Tesla Motors (NASDAQ:TSLA) made a big announcement this week saying it would make its patents available to the world in hopes of accelerating mass adoption of electric vehicles. In a blog post on Thursday Tesla's chief executive Elon Musk said, "Tesla will not initiate patent lawsuits against anyone who, in good faith, wants to use our technology." The company's decision to share its intellectual property with the world comes just days after Musk told investors at its annual shareholder day that he was planning something "somewhat controversial in respect to Tesla's patents."
For the greater good
Well, this is certainly controversial as it gives much bigger, traditional automakers, such as Ford and General Motors (NYSE:GM) free rein to use Tesla's proprietary technology. GM in particular should be happy about this announcement. If you remember, less than a year ago GM enlisted a special team of employees to study Tesla's disruptive technology.
It now seems that all of Tesla's current patents, as well as several thousand in the future, will be available with no strings attached for GM and other rival automakers. Ultimately, Musk hopes this open source move will help accelerate the adoption of electric-vehicle technology. However, it is less clear what this will mean for Tesla's stock.
There is always the possibility, after all, that this could weaken Tesla's advantage in the long-range-battery war. At this point, Tesla's Model S boasts the longest driving range of any electric vehicle on the road.
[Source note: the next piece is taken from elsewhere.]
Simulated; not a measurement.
{"formula": "Ba3LaRuIrO9", "space_group": "P6_3mc", "property": "effective masses", "method": {"name": "r²SCAN without spin–orbit coupling or phonons, as the bare bands' conductivity masses, averaged over each edge's carriers at 300 K", "program": "The DFT code and BoltzTraP2 26.3.1", "known_error": "We have no test on magnets or on bands as narrow as its electrons' and holes', whose masses depend strongly on the functional, and whose real carriers often hop as small polarons."}, "notes": ["A carrier's mass is the harmonic mean over directions.", "The distance to the next band is the least at one k-point, among the states within 0.1 eV of the edge.", "The masses are averaged over magnetic domains.", "Spin–orbit coupling on its heavy atoms can change the masses markedly.", "The moments are held in their order, which a real crystal may have lost at 300 K. Another order, even of nearly the same energy, can halve or double a heavy mass.", "The remaining notes are on the crystal's structure and ground state.", "The magnetic orders were compared without spin–orbit coupling, which is strong on Ru, and can change which is lowest.", "r²SCAN can choose the wrong magnetic order, or give one to a crystal that really has none."], "caution": "Some of these results are doubtful; see the notes after them.", "values": {"electron_mass_mₑ": 4.9, "electron_masses_by_direction_mₑ": {"in the ab plane": 3.4, "along c": 41}, "electron_density_of_states_mass_mₑ": 5.9, "effective_density_of_conduction_states_at_300_K_per_cm3": 3.6e+20, "distance_to_the_next_conduction_band_of_its_spin_eV": 0.0, "hole_mass_mₑ": 4.1, "hole_masses_by_direction_mₑ": {"in the ab plane": 3.1, "along c": 12}, "hole_density_of_states_mass_mₑ": 6.1, "effective_density_of_valence_states_at_300_K_per_cm3": 3.7e+20, "distance_to_the_next_valence_band_of_its_spin_eV": 0.0}, "structure": {"cell": {"a": 5.953, "c": 15.048}, "sites": [["Ba", "2a", 0, 0, 0], ["Ba", "2b", "1/3", "2/3", 0.1397], ["Ba", "2b", "1/3", "2/3", 0.8528], ["La", "2a", 0, 0, 0.2476], ["Ru", "2b", "1/3", "2/3", 0.4169], ["Ir", "2b", "1/3", "2/3", 0.5815], ["O", "6c", 0.1795, 0.8205, 0.3466], ["O", "6c", 0.1788, 0.8212, 0.6566], ["O", "6c", 0.4915, 0.5085, 0.4974]], "relaxed_in": "r²SCAN", "starting_structure": "a calculated one from the Materials Project"}, "ground_state": {"method": "r²SCAN", "program": "dft", "energy_above_hull_meV_per_atom": 3, "magnetic_order": "antiferromagnetic"}, "notes_on_the_results": {"notes": ["Two bands of one spin meet at the valence top.", "The gap of these bands, 0.26 eV, is well under HSE06's, 1.36, but HSE06 can overstate the gaps of such compounds, so either may be the nearer.", "The real crystal may be a metal, without these band edges.", "The magnetic cell is twice as large as the crystal's primitive cell. That folds the bands, so the next band can be the same one, brought from another wavevector.", "The remaining notes are on the crystal's structure and ground state.", "The ground state's band edges weren't searched for again with spin–orbit coupling, so its gap with that may be too wide.", "Without a U, the gap in r²SCAN of a compound with moments on an open d shell can be several times too narrow."]}, "run_times": {"this_property": ["r²SCAN single point with band energies, 7 runs (60 atoms, 72 k-points, spin-polarised): from 2.8 min (bands at 18 k-points) to 12 min (bands at 160 k-points) on 16 vCPUs (AMD EPYC), summing to 59 min.", "BoltzTraP2, band interpolation and Boltzmann transport (60 atoms, 30 bands, 231 irreducible k-points): 5 s on 4 vCPUs (AMD EPYC).", "Together these used 16 vCPU-hours."]}}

-2.056, 13.728], [-11.245, -11.352, 13.718], [-5.247, -10.694, 13.795], [-8.307, -2.698, 13.734], [-9.776, -7.016, 13.723], [-3.795, -6.378, 13.856], [-4.951, -2.428, 14.216], [-6.405, -6.799, 14.284], [-7.848, -11.059, 14.283], [-8.385, -5.133, 14.835], [-9.842, -9.421, 14.81], [-6.944, -0.792, 14.843], [-3.805, -8.808, 14.967], [-2.336, -4.469, 14.968], [-0.868, -0.162, 14.98], [-6.336, -9.145, 15.567], [-3.442, -0.544, 15.55], [-4.887, -4.83, 15.594], [-3.733, -11.09, 16.042], [-0.85, -2.454, 16.03], [-2.29, -6.763, 16.045], [-6.848, -3.167, 16.005], [-8.308, -7.486, 16.025], [-9.728, -11.795, 15.998], [-6.32, -11.534, 16.674], [-3.433, -2.897, 16.694], [-4.87, -7.215, 16.693], [-7.993, -0.535, 17.237], [-9.421, -4.856, 17.24], [-10.86, -9.179, 17.229], [-5.357, -1.187, 17.224], [-6.794, -5.508, 17.243], [-8.238, -9.829, 17.216], [-1.984, -0.96, 17.78], [-3.417, -5.273, 17.805], [-4.855, -9.6, 17.784], [-5.386, -3.613, 18.353], [-6.82, -7.929, 18.345], [-8.253, -12.25, 18.331], [-7.952, -2.959, 18.413], [-9.392, -7.274, 18.42], [-10.823, -11.602, 18.404], [-4.796, -11.969, 19.034], [-1.925, -3.324, 19.03], [-3.346, -7.652, 19.024], [-6.514, -0.928, 19.508], [-7.946, -5.243, 19.521], [-9.371, -9.571, 19.513], [-5.333, -5.962, 19.531], [-6.76, -10.282, 19.514], [-3.902, -1.633, 19.526], [-0.456, -1.386, 20.114], [-1.903, -5.693, 20.127], [-3.314, -10.029, 20.122], [-6.494, -3.341, 20.777], [-7.906, -7.66, 20.761], [-9.347, -12.008, 20.745], [-3.826, -3.996, 20.756], [-5.236, -8.323, 20.733], [-6.68, -12.649, 20.737]]}}, {"contact_face": "(10-11)", "contact_strains_percent": [6.5, -5.5], "area_angstrom2": 111.9, "formula": "As56In48Si63Ta36", "electron_barrier_eV": -0.38, "hole_barrier_eV": 0.63, "interface_energy_J_per_m2": 1.54, "rough_electron_barriers_at_the_semiconductors_upper_and_lower_faces_from_the_field_in_its_middle_eV": [-0.54, -0.23], "k_mesh": [4, 2, 1], "largest_force_eV_per_angstrom": 0.088, "relaxation_settled": true, "thickest_mixed_layer_angstrom": 0.0, "contact_atoms": 99, "contact_atoms_over_3.6_angstrom_from_the_semiconductors": 59, "structure_from_the_learned_potential": {"lattice_angstrom": [[-8.638, 0.0, 0.0], [-4.319, -12.957, 0.0], [-0.762, -0.689, 38.809]], "species": ["Si", "Si", "Si", "Si", "Si", "Si", "Si", "Si", "Si", "Si", "Si", "Si", "Ta", "Ta", "Si", "Ta", "Si", "Si", "Ta", "Ta", "Ta", "Si", "Si", "Si", "Ta", "Ta", "Ta", "As", "As", "As", "As", "As", "As", "In", "In", "In", "In", "In", "In", "As", "As", "As", "As", "As", "As", "In", "In", "In", "In", "In", "In", "As", "As", "As", "As", "As", "As", "In", "In", "In", "In", "In", "In", "As", "As", "As", "As", "As", "As", "In", "In", "In", "In", "In", "In", "As", "As", "As", "As", "As", "As", "In", "In", "In", "In", "In", "In", "As", "As", "As", "As", "As", "As", "In", "In", "In", "In", "In", "In", "As", "As", "As", "As", "As", "As", "In", "In", "In", "In", "In", "In", "As", "As", "As", "As", "As", "As", "In", "In", "In", "In", "In", "In", "As", "As", "As", "As", "As", "As", "As", "As", "Si", "Si", "Si", "Ta", "Ta", "Ta", "Si", "Si", "Si", "Ta", "Ta", "Ta", "Ta", "Ta", "Si", "Ta", "Si", "Si", "Si", "Si", "Si", "Si", "Si", "Si", "Si", "Si", "Si", "Si", "Si", "Si", "Si", "Si", "Si", "Ta", "Ta", "Ta", "Ta", "Ta", "Ta", "Ta", "Ta", "Ta", "Si", "Si", "Si", "Si", "Si", "Si", "Si", "Si", "Si", "Si", "Si", "Si", "Si", "Si", "Si", "Si", "Si", "Si", "Ta", "Ta", "Ta", "Ta", "Ta", "Ta", "Ta", "Ta", "Ta", "Si", "Si", "Si"], "cartesian_positions_angstrom": [[-11.508, -10.214, -17.021], [-4.324, -5.875, -16.991], [-5.783, -1.574, -16.994], [-8.386, -1.208, -16.449], [-5.464, -9.841, -16.443], [-6.885, -5.528, -16.435], [-8.044, -10.513, -16.317], [-9.516, -6.15, -16.291], [-2.344, -1.857, -16.291], [-10.051, -12.136, -15.768], [-2.784, -7.802, -15.74], [-4.316, -3.518, -15.716], [-4.065, -11.754, -15.287], [-5.451, -7.46, -15.275], [-6.671, -12.429, -15.277], [-6.968, -3.135, -15.262], [-9.604, -3.752, -15.218], [-8.006, -8.067, -15.216], [-9.917, -9.782, -14.64], [-4.319, -1.139, -14.555], [-2.835, -5.476, -14.53], [-6.843, -0.755, -14.248], [-3.769, -9.422, -14.213], [-5.4, -5.143, -14.138], [-6.51, -10.099, -14.132], [-8.002, -5.6, -14.097], [-0.8, -1.366, -14.096], [-9.72, -7.422, -13.408], [-2.965, -3.014, -13.407], [-8.568, -11.645, -13.293], [-8.071, -3.294, -12.765], [-5.094, -8.257, -12.76], [-4.748, -11.971, -12.75], [-5.821, -2.097, -11.777], [-10.98, -10.768, -11.733], [-2.786, -6.33, -11.567], [-6.859, -6.381, -11.522], [-6.733, -10.828, -11.223], [-1.694, -2.159, -11.211], [-10.738, -12.955, -10.096], [-11.064, -8.605, -10.052], [-6.115, -4.276, -9.999], [-1.923, -4.407, -9.852], [-6.788, -8.566, -9.854], [-2.191, -0.036, -9.744], [-4.508, -8.654, -8.428], [-12.837, -12.951, -8.424], [-8.317, -4.314, -8.424], [-8.952, -8.608, -8.385], [-4.436, -0.012, -8.348], [-4.11, -4.335, -8.324], [-8.633, -6.454, -6.879], [-8.604, -2.159, -6.901], [-4.314, -6.519, -6.867], [-4.316, -2.168, -6.844], [-8.673, -10.778, -6.881], [-4.321, -10.801, -6.891], [-6.478, -10.797, -5.344], [-6.478, -6.478, -5.344], [-10.797, -10.797, -5.344], [-2.16, -6.478, -5.344], [-2.16, -2.16, -5.344], [-6.478, -2.16, -5.344], [-6.478, -8.638, -3.818], [-6.478, -4.319, -3.818], [-10.797, -8.638, -3.818], [-2.16, -4.319, -3.818], [-2.16, 0.0, -3.818], [-6.478, 0.0, -3.818], [0.0, 0.0, -2.29], [-4.319, -8.638, -2.29], [-4.319, 0.0, -2.29], [-8.638, -8.638, -2.29], [-8.638, -4.319, -2.29], [-4.319, -4.319, -2.29], [-4.319, -10.797, -0.764], [-4.319, -6.478, -0.764], [-8.638, -10.797, -0.764], [-8.638, -6.478, -0.764], [-8.638, -2.16, -0.764], [-4.319, -2.16, -0.764], [-6.478, -2.16, 0.764], [-10.797, -10.797, 0.764], [-2.16, -2.16, 0.764], [-6.478, -10.797, 0.764], [-6.478, -6.478, 0.764], [-10.797, -6.478, 0.764], [-6.478, 0.0, 2.29], [-10.797, -8.638, 2.29], [-2.16, 0.0, 2.29], [-6.478, -8.638, 2.29], [-6.478, -4.319, 2.29], [-2.16, -4.319, 2.29], [-4.319, -4.319, 3.818], [-4.319, 0.0, 3.818], [-8.638, -4.319, 3.818], [0.0, 0.0, 3.818], [-4.319, -8.638, 3.818], [-8.638, -8.638, 3.818], [-4.319, -2.16, 5.344], [-8.638, -10.797, 5.344], [-8.638, -2.16, 5.344], [-4.319, -10.797, 5.344], [-4.319, -6.478, 5.344], [-8.638, -6.478, 5.344], [-2.164, -6.495, 6.819], [-2.139, -2.065, 6.862], [-6.476, -6.46, 6.813], [-6.499, -2.124, 6.857], [-10.803, -10.806, 6.866], [-6.467, -10.845, 6.913], [-2.12, -4.302, 8.288], [-6.597,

Moreover, it's no secret that GM plans to introduce an all-electric car that can travel 200 miles on a single charge and cost as little as $30,000. While GM hasn't said when its model would be available, gaining access to Tesla's patented technology could certainly speed up the process.
However, there could be an even more compelling reason for Tesla Motors to share its patents with competitors: It would create greater demand for lithium-ion batteries. And, as we already know, Tesla is set to break ground on its massive battery plant this month. Tesla's Gigafactory would produce about 500,000 lithium-ion batteries per year by 2020, more than were produced worldwide last year.
At the major auto manufacturers, electric vehicles currently make up less than 1% of total vehicle sales. However, if traditional auto companies were to adopt Tesla's innovative technology not only would they be able to create competitive long-range EVs, but they would also need large quantities of lithium-ion batteries -- not unlike those Musk plans to produce at scale with his Gigafactory.
For now, Musk says he is confident that sharing patents will help Tesla attract the world's best technical talent. "We believe that Tesla, other companies making electric cars, and the world would all benefit from a common, rapidly evolving technology platform," Musk said. However, perhaps the bigger payoff for Musk and Tesla's shareholders would be supply contracts for lithium-ion batteries, as Musk plans to corner that market with his Gigafactory.